What is expected:
Below are the entries; count the lines in them that contain the word "space" and give only the number.

Collected data
□ □ □ □ □ □ □
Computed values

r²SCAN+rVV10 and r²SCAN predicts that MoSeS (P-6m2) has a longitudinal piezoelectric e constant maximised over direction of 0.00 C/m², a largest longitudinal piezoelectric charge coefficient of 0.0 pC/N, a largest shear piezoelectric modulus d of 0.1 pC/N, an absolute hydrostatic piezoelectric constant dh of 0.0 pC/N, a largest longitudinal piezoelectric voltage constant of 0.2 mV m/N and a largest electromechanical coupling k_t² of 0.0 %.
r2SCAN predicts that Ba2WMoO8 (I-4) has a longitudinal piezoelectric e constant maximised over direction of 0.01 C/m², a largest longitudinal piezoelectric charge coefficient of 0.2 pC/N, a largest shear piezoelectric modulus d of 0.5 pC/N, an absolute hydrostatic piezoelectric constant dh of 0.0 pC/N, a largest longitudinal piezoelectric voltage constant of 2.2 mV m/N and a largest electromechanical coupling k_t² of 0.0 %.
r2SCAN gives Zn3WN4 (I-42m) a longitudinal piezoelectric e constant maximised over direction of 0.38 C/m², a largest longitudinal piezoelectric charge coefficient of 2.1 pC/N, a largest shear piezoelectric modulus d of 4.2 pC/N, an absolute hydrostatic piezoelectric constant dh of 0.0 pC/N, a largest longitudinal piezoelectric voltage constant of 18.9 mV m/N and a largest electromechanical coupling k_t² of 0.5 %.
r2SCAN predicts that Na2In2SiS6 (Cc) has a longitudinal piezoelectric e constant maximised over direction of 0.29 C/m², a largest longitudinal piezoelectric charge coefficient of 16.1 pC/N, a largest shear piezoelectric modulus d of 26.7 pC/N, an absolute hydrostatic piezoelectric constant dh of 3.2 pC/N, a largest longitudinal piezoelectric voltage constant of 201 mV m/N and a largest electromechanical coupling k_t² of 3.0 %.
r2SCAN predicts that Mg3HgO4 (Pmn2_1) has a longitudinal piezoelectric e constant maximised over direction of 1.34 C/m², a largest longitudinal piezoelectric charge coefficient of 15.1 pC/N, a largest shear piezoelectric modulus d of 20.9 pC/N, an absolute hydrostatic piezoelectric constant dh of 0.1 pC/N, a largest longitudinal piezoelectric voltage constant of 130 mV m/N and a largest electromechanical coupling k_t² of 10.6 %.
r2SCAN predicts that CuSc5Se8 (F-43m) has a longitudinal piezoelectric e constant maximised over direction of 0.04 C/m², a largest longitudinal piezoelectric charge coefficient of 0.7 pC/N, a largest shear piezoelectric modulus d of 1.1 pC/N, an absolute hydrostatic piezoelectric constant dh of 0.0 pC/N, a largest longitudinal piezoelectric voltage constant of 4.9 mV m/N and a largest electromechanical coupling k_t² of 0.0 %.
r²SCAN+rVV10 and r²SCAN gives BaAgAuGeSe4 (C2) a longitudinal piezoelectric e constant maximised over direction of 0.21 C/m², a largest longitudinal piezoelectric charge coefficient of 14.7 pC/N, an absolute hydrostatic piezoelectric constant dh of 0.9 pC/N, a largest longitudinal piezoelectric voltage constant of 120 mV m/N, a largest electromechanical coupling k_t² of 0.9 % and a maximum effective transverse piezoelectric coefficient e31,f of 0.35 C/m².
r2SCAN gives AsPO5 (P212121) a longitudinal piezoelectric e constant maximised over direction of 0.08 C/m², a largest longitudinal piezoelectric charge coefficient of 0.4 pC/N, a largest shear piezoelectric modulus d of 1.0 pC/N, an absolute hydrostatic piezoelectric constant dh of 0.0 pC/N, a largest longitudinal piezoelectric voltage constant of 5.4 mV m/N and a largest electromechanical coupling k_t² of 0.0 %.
□ □ □ □ □ □ □
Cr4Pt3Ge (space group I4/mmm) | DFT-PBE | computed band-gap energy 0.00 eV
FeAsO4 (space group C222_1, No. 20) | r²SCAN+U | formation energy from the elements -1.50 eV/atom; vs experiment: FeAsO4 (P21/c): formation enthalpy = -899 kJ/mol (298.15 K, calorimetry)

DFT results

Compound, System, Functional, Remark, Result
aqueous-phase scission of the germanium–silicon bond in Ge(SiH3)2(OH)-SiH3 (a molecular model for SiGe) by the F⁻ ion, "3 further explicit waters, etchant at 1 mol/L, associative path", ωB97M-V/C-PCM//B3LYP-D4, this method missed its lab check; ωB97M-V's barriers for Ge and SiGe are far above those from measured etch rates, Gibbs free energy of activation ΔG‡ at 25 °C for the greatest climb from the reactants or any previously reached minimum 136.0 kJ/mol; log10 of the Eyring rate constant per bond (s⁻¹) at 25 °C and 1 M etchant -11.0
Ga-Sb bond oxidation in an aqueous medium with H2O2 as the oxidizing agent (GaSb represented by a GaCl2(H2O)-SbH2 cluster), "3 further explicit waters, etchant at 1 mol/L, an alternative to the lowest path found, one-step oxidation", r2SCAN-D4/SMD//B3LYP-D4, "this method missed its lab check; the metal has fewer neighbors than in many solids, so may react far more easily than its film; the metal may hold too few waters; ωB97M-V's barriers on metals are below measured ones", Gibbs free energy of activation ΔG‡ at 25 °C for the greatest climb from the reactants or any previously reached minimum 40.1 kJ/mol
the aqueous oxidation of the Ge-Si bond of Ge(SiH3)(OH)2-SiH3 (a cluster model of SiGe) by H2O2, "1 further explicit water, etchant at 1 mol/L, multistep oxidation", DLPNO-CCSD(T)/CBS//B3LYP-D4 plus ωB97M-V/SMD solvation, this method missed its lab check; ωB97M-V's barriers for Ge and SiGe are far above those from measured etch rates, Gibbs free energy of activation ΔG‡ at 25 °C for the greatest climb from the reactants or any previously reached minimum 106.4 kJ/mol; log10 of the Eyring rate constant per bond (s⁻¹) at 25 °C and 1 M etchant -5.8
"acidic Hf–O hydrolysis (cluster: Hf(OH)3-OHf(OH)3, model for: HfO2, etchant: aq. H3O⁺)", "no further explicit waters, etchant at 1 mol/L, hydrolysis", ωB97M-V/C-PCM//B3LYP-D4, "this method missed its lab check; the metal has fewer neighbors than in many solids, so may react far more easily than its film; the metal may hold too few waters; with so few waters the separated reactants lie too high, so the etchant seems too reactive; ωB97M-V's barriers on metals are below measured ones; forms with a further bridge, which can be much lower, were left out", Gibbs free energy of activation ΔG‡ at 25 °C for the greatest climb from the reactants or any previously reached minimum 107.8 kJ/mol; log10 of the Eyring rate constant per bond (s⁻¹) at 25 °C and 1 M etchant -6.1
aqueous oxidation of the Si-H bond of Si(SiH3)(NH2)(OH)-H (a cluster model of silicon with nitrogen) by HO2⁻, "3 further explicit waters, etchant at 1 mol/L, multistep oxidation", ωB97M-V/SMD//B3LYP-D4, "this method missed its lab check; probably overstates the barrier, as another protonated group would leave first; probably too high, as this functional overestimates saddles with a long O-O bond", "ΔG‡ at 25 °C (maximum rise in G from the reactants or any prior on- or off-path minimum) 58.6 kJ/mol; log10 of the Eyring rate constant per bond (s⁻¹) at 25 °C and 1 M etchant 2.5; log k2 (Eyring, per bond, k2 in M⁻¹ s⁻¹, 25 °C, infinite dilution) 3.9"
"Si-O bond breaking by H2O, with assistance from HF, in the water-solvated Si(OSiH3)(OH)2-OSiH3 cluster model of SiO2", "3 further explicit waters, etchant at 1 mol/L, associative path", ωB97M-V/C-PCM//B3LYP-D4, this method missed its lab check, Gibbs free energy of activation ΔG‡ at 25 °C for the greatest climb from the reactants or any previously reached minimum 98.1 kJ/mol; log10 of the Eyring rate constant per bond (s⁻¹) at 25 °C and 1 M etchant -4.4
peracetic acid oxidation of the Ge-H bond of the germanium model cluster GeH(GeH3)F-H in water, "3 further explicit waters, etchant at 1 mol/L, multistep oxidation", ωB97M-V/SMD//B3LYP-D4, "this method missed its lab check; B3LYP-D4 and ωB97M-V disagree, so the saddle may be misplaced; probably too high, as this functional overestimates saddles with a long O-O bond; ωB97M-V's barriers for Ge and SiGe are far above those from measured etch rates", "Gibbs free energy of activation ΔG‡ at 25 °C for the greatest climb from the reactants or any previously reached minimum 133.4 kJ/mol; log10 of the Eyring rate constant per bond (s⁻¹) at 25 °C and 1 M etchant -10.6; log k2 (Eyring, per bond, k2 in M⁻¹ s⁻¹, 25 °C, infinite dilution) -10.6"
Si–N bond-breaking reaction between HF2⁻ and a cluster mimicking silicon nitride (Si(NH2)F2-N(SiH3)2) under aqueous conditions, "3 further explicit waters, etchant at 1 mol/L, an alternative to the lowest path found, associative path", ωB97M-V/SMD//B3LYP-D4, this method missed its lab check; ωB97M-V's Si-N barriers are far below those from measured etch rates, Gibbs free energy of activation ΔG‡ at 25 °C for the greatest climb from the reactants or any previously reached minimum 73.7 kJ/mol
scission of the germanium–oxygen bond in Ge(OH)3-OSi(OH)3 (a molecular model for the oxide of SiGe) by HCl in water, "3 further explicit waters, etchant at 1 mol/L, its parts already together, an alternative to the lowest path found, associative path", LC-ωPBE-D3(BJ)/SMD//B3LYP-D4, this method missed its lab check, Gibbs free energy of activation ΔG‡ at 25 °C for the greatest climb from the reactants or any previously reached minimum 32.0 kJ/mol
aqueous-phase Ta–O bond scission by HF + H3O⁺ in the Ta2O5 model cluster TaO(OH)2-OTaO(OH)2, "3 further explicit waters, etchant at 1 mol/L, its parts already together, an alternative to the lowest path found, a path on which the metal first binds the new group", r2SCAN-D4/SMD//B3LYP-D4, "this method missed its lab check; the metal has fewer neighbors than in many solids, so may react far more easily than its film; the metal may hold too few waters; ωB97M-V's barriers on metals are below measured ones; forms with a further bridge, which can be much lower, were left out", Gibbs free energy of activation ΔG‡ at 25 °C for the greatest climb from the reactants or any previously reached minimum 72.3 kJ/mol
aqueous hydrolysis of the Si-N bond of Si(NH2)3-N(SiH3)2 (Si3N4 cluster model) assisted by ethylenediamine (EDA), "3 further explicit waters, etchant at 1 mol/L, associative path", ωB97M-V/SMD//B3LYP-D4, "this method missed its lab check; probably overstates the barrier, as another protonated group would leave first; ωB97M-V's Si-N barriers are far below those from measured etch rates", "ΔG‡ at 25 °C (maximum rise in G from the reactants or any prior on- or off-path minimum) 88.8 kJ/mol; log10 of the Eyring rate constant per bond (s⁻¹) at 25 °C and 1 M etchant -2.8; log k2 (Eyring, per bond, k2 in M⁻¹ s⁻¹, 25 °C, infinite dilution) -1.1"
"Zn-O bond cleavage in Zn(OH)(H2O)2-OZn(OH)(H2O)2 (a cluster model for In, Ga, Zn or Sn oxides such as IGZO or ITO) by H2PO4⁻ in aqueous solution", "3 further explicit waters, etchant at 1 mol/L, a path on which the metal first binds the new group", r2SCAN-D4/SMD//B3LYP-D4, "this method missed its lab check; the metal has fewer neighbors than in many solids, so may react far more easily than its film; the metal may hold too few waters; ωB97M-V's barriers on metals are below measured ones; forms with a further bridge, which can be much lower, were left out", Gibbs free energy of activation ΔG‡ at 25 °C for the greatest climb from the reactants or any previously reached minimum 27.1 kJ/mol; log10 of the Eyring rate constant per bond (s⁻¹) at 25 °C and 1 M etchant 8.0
□ □ □ □ □ □ □
Exercise response:
2